Responding to a Bloomberg story, the DoubleLine Capital CEO questioned how private credit managers are "increasingly trading in and out of loans to offload troubled assets and pursue bargains.”

He wrote: "Bloomberg: ‘Private credit managers are increasingly turning to trading in and out of loans to dump troubled assets and hunt for bargains.' But ‘troubled assets' have recently been touted as ‘the opportunity.' And what ‘bargains' are out there that are not ‘troubled?'"

Apollo Global (NYSE:APO) and KKR & Co. (NYSE:KKR) are two prime examples of companies that have been in the news recently for buying and selling loans related to private credit.

Earlier this month, Apollo executives held discussions regarding the potential sale of its $3 billion MidCap Financial Investment (MFIC) fund, a publicly listed business development company (BDC) focused on private credit. 

Apollo purchased MidCap in 2013 to boost its direct lending platform. The fund is expected to attract interest from rival BDCs, with a potential deal structure in which the acquirer offers shares of its own fund as consideration.

The fund’s default rate climbed to 5.3% in the first quarter, up from 3.9% at the end of December, while management has spent part of the year buying back shares as they traded well below net asset value.

KKR Losses, Software Slump Raise Pressure on PE

KKR recently committed $300 million of its own capital to a private credit fund it manages with Future Standard, as the strategy faces pressure from rising loan defaults, which contributed to a $560 million loss in the first quarter. 
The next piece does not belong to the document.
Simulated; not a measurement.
{"formula": "AgMo3O6(PO4)2", "space_group": "P2_1/m", "property": "electric field gradients and quadrupole couplings", "method": {"name": "r²SCAN+U (U = 2.7 eV on Mo)", "program": "dft", "known_error": "In our tests on 74 crystals, none a known magnet or with a U, 83 quadrupole couplings lay typically 10% from the measured ones, but small ones can be far off, and in four salts with nearly degenerate d orbitals Fe's Mössbauer splittings were mostly 1.6 to 3 times too large."}, "notes": ["The gradients are for atoms at rest. Vzz is the tensor's principal value of largest size. A coupling is the size of eQVzz/h, for the isotope's tabulated quadrupole moment Q (Stone, IAEA, INDC(NDS)-0833, 2021). A site's number counts its element's sites in the structure's order.", "The gradients are those of the magnetic state, whose order, uneven filling of the orbitals or slight distortion can give a site a gradient or an asymmetry that the structure's symmetry forbids. Where it makes a site's atoms differ, the largest is given. An NQR line leaves out the hyperfine field of that order, which would split it.", "The remaining notes are on the crystal's structure and ground state.", "The gap in r²SCAN+U may be too narrow, but a U on Mo or W can also open a gap in a crystal that is really a metal.", "r²SCAN+U can choose the wrong magnetic order, or give one to a crystal that really has none.", "A U can give moments to a compound with one d electron that really has none, as it does the metal SrVO₃, and VO₂, whose ions really pair."], "caution": "Some of these results are doubtful; see the notes after them.", "structure": {"cell": {"a": 8.147, "b": 6.404, "c": 10.541, "beta": 110.93}, "sites": [["Ag", "2e", -0.016, 0.25, 0.2333], ["Mo", "2e", 0.3292, 0.25, 0.8765], ["Mo", "2e", 0.7485, 0.25, 0.5059], ["Mo", "2e", 0.7647, 0.25, 0.8289], ["P", "2e", 0.3435, 0.25, 0.5607], ["P", "2e", 0.3775, 0.25, 0.1999], ["O", "2e", 0.2747, 0.25, 0.6782], ["O", "2e", 0.4452, 0.25, 0.0814], ["O", "2e", 0.5332, 0.25, 0.3329], ["O", "2e", 0.5443, 0.25, 0.6139], ["O", "2e", 0.5696, 0.25, 0.8836], ["O", "2e", 0.8736, 0.25, 0.7022], ["O", "2e", 0.9026, 0.25, 0.4345], ["O", "2e", 0.9369, 0.25, 0.9756], ["O", "4f", 0.2079, 0.0307, 0.8709], ["O", "4f", 0.2581, 0.06, 0.1906], ["O", "4f", 0.2693, 0.0594, 0.4706]], "relaxed_in": "r²SCAN+U (U = 2.7 eV on Mo)", "starting_structure": "a measured one from the Crystallography Open Database"}, "values": {"sites": {"Ag": {"Vzz_1e21_V_per_m2": -0.77, "asymmetry": 0.24}, "Mo1": {"Vzz_1e21_V_per_m2": -10.2, "asymmetry": 0.87, "isotope": "95Mo", "quadrupole_coupling_size_MHz": 5.43, "highest_NQR_line_MHz": 1.47}, "Mo2": {"Vzz_1e21_V_per_m2": 12.3, "asymmetry": 0.08, "isotope": "95Mo", "quadrupole_coupling_size_MHz": 6.55, "highest_NQR_line_MHz": 1.96}, "Mo3": {"Vzz_1e21_V_per_m2": -16.1, "asymmetry": 0.38, "isotope": "95Mo", "quadrupole_coupling_size_MHz": 8.57, "highest_NQR_line_MHz": 2.5}, "P1": {"Vzz_1e21_V_per_m2": 1.26, "asymmetry": 0.1}, "P2": {"Vzz_1e21_V_per_m2": -0.94, "asymmetry": 0.93}, "O1": {"Vzz_1e21_V_per_m2": 10.2, "asymmetry": 0.12, "Vzz_axis": "towards a neighbouring P", "isotope": "17O", "quadrupole_coupling_size_MHz": 6.33, "highest_NQR_line_MHz": 1.89}, "O2": {"Vzz_1e21_V_per_m2": 10.1, "asymmetry": 0.12, "Vzz_axis": "at 13° to its shortest bond (to P)", "isotope": "17O", "quadrupole_coupling_size_MHz": 6.23, "highest_NQR_line_MHz": 1.86}, "O3": {"Vzz_1e21_V_per_m2": 11.6, "asymmetry": 0.0, "Vzz_axis": "towards a neighbouring P", "isotope": "17O", "quadrupole_coupling_size_MHz": 7.16, "highest_NQR_line_MHz": 2.15}, "O4": {"Vzz_1e21_V_per_m2": 8.92, "asymmetry": 0.51, "Vzz_axis": "towards a neighbouring P", "isotope": "17O", "quadrupole_coupling_size_MHz": 5.52, "highest_NQR_line_MHz": 1.58}, "O5": {"Vzz_1e21_V_per_m2": 5.2, "asymmetry": 0.45, "Vzz_axis": "towards a neighbouring Mo", "isotope": "17O", "quadrupole_coupling_size_MHz": 3.22, "highest_NQR_line_MHz": 0.931}, "O6": {"Vzz_1e21_V_per_m2": -2.32, "asymmetry": 0.92, "Vzz_axis": "at 67° to its shortest bond (to Mo)", "isotope": "17O", "quadrupole_coupling_size_MHz": 1.44, "highest_NQR_line_MHz": 0.385}, "O7": {"Vzz_1e21_V_per_m2": -2.14, "asymmetry": 0.06, "Vzz_axis": "towards a neighbouring Mo", "isotope": "17O", "quadrupole_coupling_size_MHz": 1.33, "highest_NQR_line_MHz": 0.398}, "O8": {"Vzz_1e21_V_per_m2": 3.39, "asymmetry": 0.24, "Vzz_axis": "along b", "isotope": "17O", "quadrupole_coupling_size_MHz": 2.1, "highest_NQR_line_MHz": 0.622}, "O9": {"Vzz_1e21_V_per_m2": -5.52, "asymmetry": 0.57, "Vzz_axis": "at 90° to its shortest bond (to Mo)", "isotope": "17O", "quadrupole_coupling_size_MHz": 3.41, "highest_NQR_line_MHz": 0.97}, "O10": {"Vzz_1e21_V_per_m2": 10.5, "asymmetry": 0.36, "Vzz_axis": "towards a neighbouring P", "isotope": "17O", "quadrupole_coupling_size_MHz": 6.48, "highest_NQR_line_MHz": 1.9}, "O11": {"Vzz_1e21_V_per_m2": 9.93, "asymmetry": 0.23, "Vzz_axis": "at 13° to its shortest bond (to P)", "isotope": "17O", "quadrupole_coupling_size_MHz": 6.15, "highest_NQR_line_MHz": 1.82}}}, "ground_state": {"method": "r²SCAN+U", "program": "dft", "energy_above_hull_meV_per_atom": 4, "magnetic_order": "ferromagnetic", "kind_of_order_is_decided_in_this_method": false}, "notes_on_the_results": {"notes": ["By Löwdin's projections, O1's p orbital along the axis of Vzz holds 1.53 electrons, and the two across it 1.77 each on average; O10's p orbital along the axis of Vzz holds 1.53 electrons, and the two across it 1.77 each on average; O3's p orbital along the axis of Vzz holds 1.53 electrons, and the two across it 1.80 each on average. These counts move charge from anions to cations, so they compare only between sites with like neighbours, and to about 0.03 electron. In our tests such counts followed large changes of a gradient, but not always those of about 10%.", "Where the asymmetry is near 1, Vzz's sign and axis say little.", "The remaining notes are on the crystal's structure and ground state.", "The magnetic order is undecided, since the lowest states are too close to rank with confidence.", "The gap depends on the order: in r²SCAN+U and on the same k-points, another state, with opposed spins and no net moment, has a gap that is 0.16 eV wider.", "The electrons with a U may settle in several states, and this is the lowest that a search found in this cell."]}, "run_times": {"this_property": ["r²SCAN+U single point with electric field gradients (40 atoms, 90 k-points, spin-polarised): 1.7 min on 16 vCPUs (AMD EPYC).", "r²SCAN+U single point (40 atoms, 90 k-points, spin-polarised): 1.9 min on 16 vCPUs (AMD EPYC).", "Together these used 58 vCPU-minutes."]}}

The software-as-a-subscription model that powered a multi-decade bull market depended on two assumptions: growing seat counts and annual price increases. AI threatens both. Software multiples have been halved. For the first time in decades, price-to-earnings ratios for software stocks sit below the broader market multiple.

Private equity poured trillions into software companies between 2018 and 2022. Every single one of those deals is now underwater "and probably by a lot," Steve Eisman said.

Eisman is the fund manager who called the subprime crash before anyone wanted to hear it.

Blackstone, KKR and Carlyle Group (NYSE:CG) were all down 25% or more in Q1. Oaktree's Howard Marks warned that private credit underwriting standards were "too low and setting the scene for a correction.